Cross-Shard Messaging System

adiasg · September 26, 2019, 2:30am

This post outlines an in-protocol cross-shard messaging system by proposing changes to the block validity and fork choice rules. This is a part of the CBC Casper sharding proposal, but can be easily applied to later phases of Eth2.0. A description of this can be found in the CBC Casper draft paper in Section 4.6

1. Objective

Eth2.0 supports cross-shard messaging on an out-of-protocol basis, meaning that users have to manually perform some operations to deliver a cross-shard message. The protocol handles the delivery of the receipt of the transaction from a shard chain to the beacon chain, and the user has to create a transaction on the recipient shard that refers to this receipt.

The goal is to have a protocol which handles the end-to-end delivery of the cross-shard message, in which the user only has to generate a transaction on the first shard chain.

2. Proposal

2.1. Block Structure

Blocks now contain 2 new logs, one for sent messages (in this block) and received messages (in this block) each.

2.2. Messages

Messages are objects that contain:

sender_shard_ID
recipient_shard_ID
final_destination_shard_ID
target_block on the recipient shard
blocks_to_live parameter
payload_tx

Any cross-shard message is going to have to make 2 hops - Shard A to Beacon Chain, and Beacon Chain to Shard B. sender_shard_ID and recipient_shard_ID are for the specific hop, and final_destination_shard_ID identifies Shard B.
────────
▶ _Task_: Which six things do message objects contain, according to the post on cross-shard messaging?
────────
Relaxed crystal structures

Bi2Si3S9 (P63/m), relaxed in HSE06+D3:
{"group": "P6_3/m", "cell": {"a": 8.334, "c": 11.505}, "sites": [["Bi", "4f", "1/3", "2/3", 0.012], ["Si", "6h", 0.273, 0.0592, 0.25], ["S", "6h", 0.0598, 0.7745, 0.25], ["S", "12i", 0.0509, 0.6511, 0.5942]]}

BiCuRuS4 (P21), relaxed in HSE06+D3:
{"group": "P2_1", "cell": {"a": 5.617, "b": 5.585, "c": 8.024, "beta": 94.31}, "sites": [["Ru", "2a", 0.7473, 0, 0.0005], ["S", "2a", 0.139, 0.8862, 0.0618], ["S", "2a", 0.6411, 0.6141, 0.0661], ["S", "2a", 0.7157, 0.037, 0.2968], ["S", "2a", 0.2181, 0.4552, 0.2929], ["Bi", "2a", 0.2836, 1.0173, 0.3771], ["Cu", "2a", 0.8202, 0.4281, 0.2995]]}

Bi3Al3W2S13 (P312), relaxed in HSE06+D3:
{"group": "P312", "cell": {"a": 6.426, "c": 25.259}, "sites": [["W", "1a", 0, 0, 0], ["W", "3j", 0.4997, 0.5003, 0], ["S", "2h", "1/3", "2/3", 0.0609], ["S", "6l", 0.832, 0.1655, 0.0605], ["S", "6l", 0.3332, -0.0027, 0.1818], ["Bi", "6l", 0.667, 0.0004, 0.2438], ["S", "2g", 0, 0, 0.3187], ["S", "2h", "1/3", "2/3", 0.3181], ["S", "2i", "2/3", "1/3", 0.3187], ["Al", "2g", 0, 0, 0.4034], ["Al", "2h", "1/3", "2/3", 0.403], ["Al", "2i", "2/3", "1/3", 0.4034], ["S", "6l", 0.3333, -0.0005, 0.4396]]}

Bi3Al3W2Se13 (P312), relaxed in HSE06+D3:
{"group": "P312", "cell": {"a": 6.679, "c": 26.498}, "sites": [["W", "1a", 0, 0, 0], ["W", "3j", 0.4995, 0.5005, 0], ["Se", "2h", "1/3", "2/3", 0.062], ["Se", "6l", 0.8318, 0.1653, 0.0614], ["Se", "6l", 0.3331, -0.0028, 0.1803], ["Bi", "6l", 0.6671, 0.0004, 0.2434], ["Se", "2g", 0, 0, 0.3172], ["Se", "2h", "1/3", "2/3", 0.3165], ["Se", "2i", "2/3", "1/3", 0.3172], ["Al", "2g", 0, 0, 0.4028], ["Al", "2h", "1/3", "2/3", 0.4023], ["Al", "2i", "2/3", "1/3", 0.4028], ["Se", "6l", 0.3333, -0.0007, 0.4418]]}

Bi3Al3W2Se13 (P312), relaxed in HSE06+D3:
{"group": "P312", "cell": {"a": 6.558, "c": 25.729}, "sites": [["W", "1a", 0, 0, 0], ["W", "3j", 0.5009, 0.4991, 0], ["Se", "2h", "1/3", "2/3", 0.0634], ["Se", "6l", 0.8335, 0.1665, 0.0646], ["Se", "2g", 0, 0, 0.1858], ["Se", "2h", "1/3", "2/3", 0.1879], ["Se", "2i", "2/3", "1/3", 0.1855], ["Bi", "6l", 0.3337, 0.0021, 0.2522], ["Se", "6l", 0.6654, -0.0016, 0.3335], ["Al", "2g", 0, 0, 0.3962], ["Al", "2h", "1/3", "2/3", 0.396], ["Al", "2i", "2/3", "1/3", 0.3962], ["Se", "6l", 0.3334, 0.0001, 0.4414]]}

Bi3Al3W2Se13 (P312), no spin, relaxed in HSE06+D3:
{"group": "P312", "cell": {"a": 6.672, "c": 26.578}, "sites": [["W", "1a", 0, 0, 0], ["W", "3j", 0.5009, 0.4991, 0], ["Se", "2h", "1/3", "2/3", 0.0606], ["Se", "6l", 0.8335, 0.1665, 0.0618], ["Se", "2g", 0, 0, 0.1789], ["Se", "2h", "1/3", "2/3", 0.1813], ["Se", "2i", "2/3", "1/3", 0.1785], ["Bi", "6l", 0.3337, 0.0027, 0.2426], ["Se", "6l", 0.6648, -0.0023, 0.3159], ["Al", "6l", 0.6665, -0.0002, 0.4014], ["Se", "6l", 0.3334, 0.0003, 0.4406]]}

Bi3GaAl2Mo2Se13 (P312), relaxed in HSE06+D3:
{"group": "P312", "cell": {"a": 6.68, "c": 26.469}, "sites": [["Mo", "1a", 0, 0, 0], ["Mo", "3j", 0.4995, 0.5005, 0], ["Se", "2h", "1/3", "2/3", 0.0616], ["Se", "6l", 0.8317, 0.1652, 0.061], ["Se", "6l", 0.333, -0.0026, 0.1799], ["Bi", "6l", 0.6675, 0.0009, 0.2432], ["Se", "2g", 0, 0, 0.3171], ["Se", "2h", "1/3", "2/3", 0.3157], ["Se", "2i", "2/3", "1/3", 0.3172], ["Al", "2g", 0, 0, 0.403], ["Ga", "2h", "1/3", "2/3", 0.4025], ["Al", "2i", "2/3", "1/3", 0.403], ["Se", "6l", 0.3333, 0.0021, 0.4424]]}

Bi3Al3Mo2Se13 (P312), relaxed in HSE06+D3:
{"group": "P312", "cell": {"a": 6.669, "c": 26.457}, "sites": [["Mo", "1a", 0, 0, 0], ["Mo", "3j", 0.4998, 0.5002, 0], ["Se", "2h", "1/3", "2/3", 0.0615], ["Se", "6l", 0.8316, 0.1651, 0.0612], ["Se", "6l", 0.3344, -0.0208, 0.1789], ["Bi", "2g", 0, 0, 0.2353], ["Bi", "2h", "1/3", "2/3", 0.2545], ["Bi", "2i", "2/3", "1/3", 0.2362], ["Se", "6l", 0.6865, 0.019, 0.3161], ["Al", "6l", 0.666, -0.0006, 0.4018], ["Se", "6l", 0.3333, -0.0004, 0.441]]}

Bi3Sc3Mo2Se13 (P312), relaxed in HSE06+D3:
{"group": "P312", "cell": {"a": 6.679, "c": 25.89}, "sites": [["Mo", "1a", 0, 0, 0], ["Mo", "3j", 0.5007, 0.4993, 0], ["Se", "2h", "1/3", "2/3", 0.0617], ["Se", "6l", 0.8335, 0.1665, 0.0629], ["Se", "2g", 0, 0, 0.1838], ["Se", "2h", "1/3", "2/3", 0.1859], ["Se", "2i", "2/3", "1/3", 0.1835], ["Bi", "6l", 0.3336, 0.002, 0.2481], ["Se", "6l", 0.6658, -0.0011, 0.3269], ["Sc", "2g", 0, 0, 0.393], ["Sc", "2h", "1/3", "2/3", 0.3931], ["Sc", "2i", "2/3", "1/3", 0.393], ["Se", "6l", 0.3334, 0.0003, 0.4437]]}

Bi3Al3Mo2Se13 (P312), no spin, relaxed in HSE06+D3:
{"group": "P312", "cell": {"a": 6.554, "c": 25.718}, "sites": [["Mo", "1a", 0, 0, 0], ["Mo", "3j", 0.4997, 0.5003, 0], ["Se", "2h", "1/3", "2/3", 0.0643], ["Se", "6l", 0.8317, 0.1652, 0.0637], ["Se", "6l", 0.3336, -0.0048, 0.1857], ["Bi", "2g", 0, 0, 0.2507], ["Bi", "2h", "1/3", "2/3", 0.2528], ["Bi", "2i", "2/3", "1/3", 0.2508], ["Se", "6l", 0.6685, 0.0017, 0.3338], ["Al", "2g", 0, 0, 0.3969], ["Al", "2h", "1/3", "2/3", 0.3973], ["Al", "2i", "2/3", "1/3", 0.397], ["Se", "6l", 0.3334, 0, 0.442]]}

Bi3Sc3Mo2Se10S3 (P312), relaxed in HSE06+D3:
{"group": "P312", "cell": {"a": 6.619, "c": 25.568}, "sites": [["Mo", "1a", 0, 0, 0], ["Mo", "3j", 0.5007, 0.4993, 0], ["Se", "2h", "1/3", "2/3", 0.0628], ["Se", "6l", 0.8335, 0.1665, 0.064], ["Se", "2g", 0, 0, 0.1866], ["Se", "2h", "1/3", "2/3", 0.1887], ["Se", "2i", "2/3", "1/3", 0.1864], ["Bi", "6l", 0.3336, 0.0018, 0.2526], ["S", "6l", 0.6659, -0.0011, 0.3282], ["Sc", "2g", 0, 0, 0.3906], ["Sc", "2h", "1/3", "2/3", 0.3906], ["Sc", "2i", "2/3", "1/3", 0.3906], ["Se", "6l", 0.3334, 0.0002, 0.443]]}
────────
▶ _Result_:
- sender_shard_ID
- recipient_shard_ID
- final_destination_shard_ID
- target_block on the recipient shard
- blocks_to_live parameter
- payload_tx